ABSTRACT

This paper takes the position that the Web and online reading have not created new literacies. Rather, what the Web has done is to make explicit aspects of reading and text comprehension that have always “been there” but that have gone largely unattended in traditional curricula, large-scale standardized accountability testing, and most reading research. Traditional curricula, assessments, and much of the reading research are based on assumptions that reading is an individual act, conducted on individual texts, in isolation from others to answer questions posed by teachers, test constructors, and researchers. Learning to read has largely focused on word recognition, consistent with a Simple View of Reading (Gough & Tunmer, 1986). Instruction in reading comprehension and learning-through-reading has been dominated by generic strategies largely focused at the word, sentence, and paragraph levels, with some attention to the overall text level. Examples of generic strategies include summarizing, finding main ideas, learning vocabulary in context, and making inferences (Alvermann, 2001; Bean, 2000; Beck & McKeown, 1985; Guthrie, Anderson, Aloa, & Rinehart, 1999; Guthrie & Ozgungor, 2002; Meltzer, Smith, & Clark, 2002; Palincsar & Brown, 1984; Pressley, 2002; Rosenshine, Meister, & Chapman, 1996).

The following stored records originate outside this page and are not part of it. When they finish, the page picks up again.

DFT results

ωB97X-D3(BJ) run on entrance-channel complex of the gas-phase CuCl + CH₃CH₂I → Cu(C₂H₅)ClI oxidative addition, singlet finished: C-I distance (bond that the reaction breaks) = 2.14 Å, C-I Mayer bond order (bond that the reaction breaks) = 0.99, Cu-C distance (bond that the reaction forms) = 3.38 Å, Cu-C Mayer bond order (bond that the reaction forms) = 0.00, Cu-I distance (bond that the reaction forms) = 2.45 Å, Cu-I Mayer bond order (bond that the reaction forms) = 0.65
a collision-limit estimate on r2SCAN-D4//PBE0-D3(BJ) run on gas-phase reaction SiCl2(PH3) → SiCl2 + PH3 (remark: not checked against measurements; at the collision or kT/h limit) finished: log10 of an upper bound on the high-pressure rate constant in s⁻¹ (400 °C) = 13.1
DFT (PBEsol) run on a (001) superlattice of perovskite SrTiO3 and CaTiO3, 1 and 1 cation planes in turn, stress-free, space group Pmc21, pseudocubic axes a ≤ b (remark: not checked against measurements) finished: lattice constant a = 3.861 Å, lattice constant b = 3.861 Å, lattice constant c = 3.840 Å, volume per formula unit = 57.24 Å³, mean bond angle at the anions that join octahedra = 160.2 degrees, largest deviation of a cell angle from 90° = 0.3 degrees
CCSD(T)//ωB97X-D3(BJ) run on insertion reaction RhCl(CO)₂ + SiF₂ → Rh(SiClF₂)(CO)₂ in the gas phase (remark: the same calculation in ωB97M-V missed its lab check on transition metals' reaction enthalpies) finished: reaction enthalpy at 298 K = -227.8 kJ/mol
PBE0-D3(BJ)//ωB97X-D3(BJ) run on gas-phase dissociative electron attachment e⁻ + ZnMeI → ZnMe + I⁻ (remark: not checked against measurements) finished: thermochemical threshold energy at 0 K = 0.49 eV
DD-r2SCAN run on ordered Hf₀.₅Zr₀.₅O₂ (space group Pc), Ta_{Hf} center, an ordered alloy, in its lowest form at each charge (remark: not checked against measurements) finished: transition level above valence band (+1/0) = 5.02 eV, pressure coefficient of the transition level's height above the valence band (+1/0) = 14 meV/GPa, pressure coefficient of the transition level's depth below the conduction band (+1/0) = 0 meV/GPa
RPBE on rescaled r2SCAN geometries run on elemental tantalum (Ta) (space group Im3̄m), freestanding 0.79-nm-diameter nanowire oriented along the [100] direction, 9 atoms per repeat (remark: this method missed its lab check on elements' work functions) finished: work function = 3.82 eV
ωB97M-V/C-PCM//B3LYP-D4 run on aqueous-phase Si–N bond breaking by H₃PO₄ in silicon nitride modeled by the Si(NH₂)₂F-NHSiH₃ cluster, no further explicit waters, etchant at 1 mol/L, an alternative to the lowest path found, associative path (remark: this method missed its lab check; ωB97M-V's Si-N barriers are far below those from measured etch rates) finished: Gibbs energy barrier at 25 °C (largest rise from the reactants or any minimum reached first) = 56.8 kJ/mol
HSE06 on r2SCAN geometries run on amorphous oxide of In and Zn in the atomic ratio 1:3, O atom (bonded to 3 In and 1 Zn at 1.98 to 2.19 Å), defect-free, quenched sample 2 (remark: such values missed their lab check; a learned potential made the glass) finished: quadrupole coupling C_Q of ¹⁷O = -1.54 MHz
rev-vdW-DF2 run on Mo(N(CH3)2)3 adsorbed on Mo(110) (remark: this method missed its lab check) finished: formation energy (against Mo(s), CH4(g), NH3(g) and H2(g)) = 3.10 eV
ωB97M-V//ωB97X-D3(BJ) run on gaseous SbClBr⁻, triplet, anion of: bromochloroantimony (remark: a ground state's spin is unsure) finished: electronic energy of the singlet relative to the triplet = -0.05 eV
HSE06 on r2SCAN geometries run on ZnS (space group F-43m), intrinsic stacking fault on (111), under 3% tensile strain along the plane's normal, counting the work against that constant stress, repeated every 45 Å (remark: not checked against measurements; a shift away from the gap comes only from the repetition) finished: calculated band gap narrowing = -0.003 eV, valence band edge relative to the perfect crystal's = 0.004 eV, conduction band edge relative to the perfect crystal's = 0.008 eV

These kinds of strategies have had limited success in improving the reading achievement of the nation’s children, especially with respect to advanced levels of reading in core disciplines such as science, history, and literature (Biancarosa & Snow, 2004; Carnegie Council on Advancing Adolescent Literacy, 2009; Council of Chief State School Officers [CCSSO], 2010; Organisation for Economic Co-operation and Development, 2004, 2006; Rampey, Dion, & Donahue, 2009).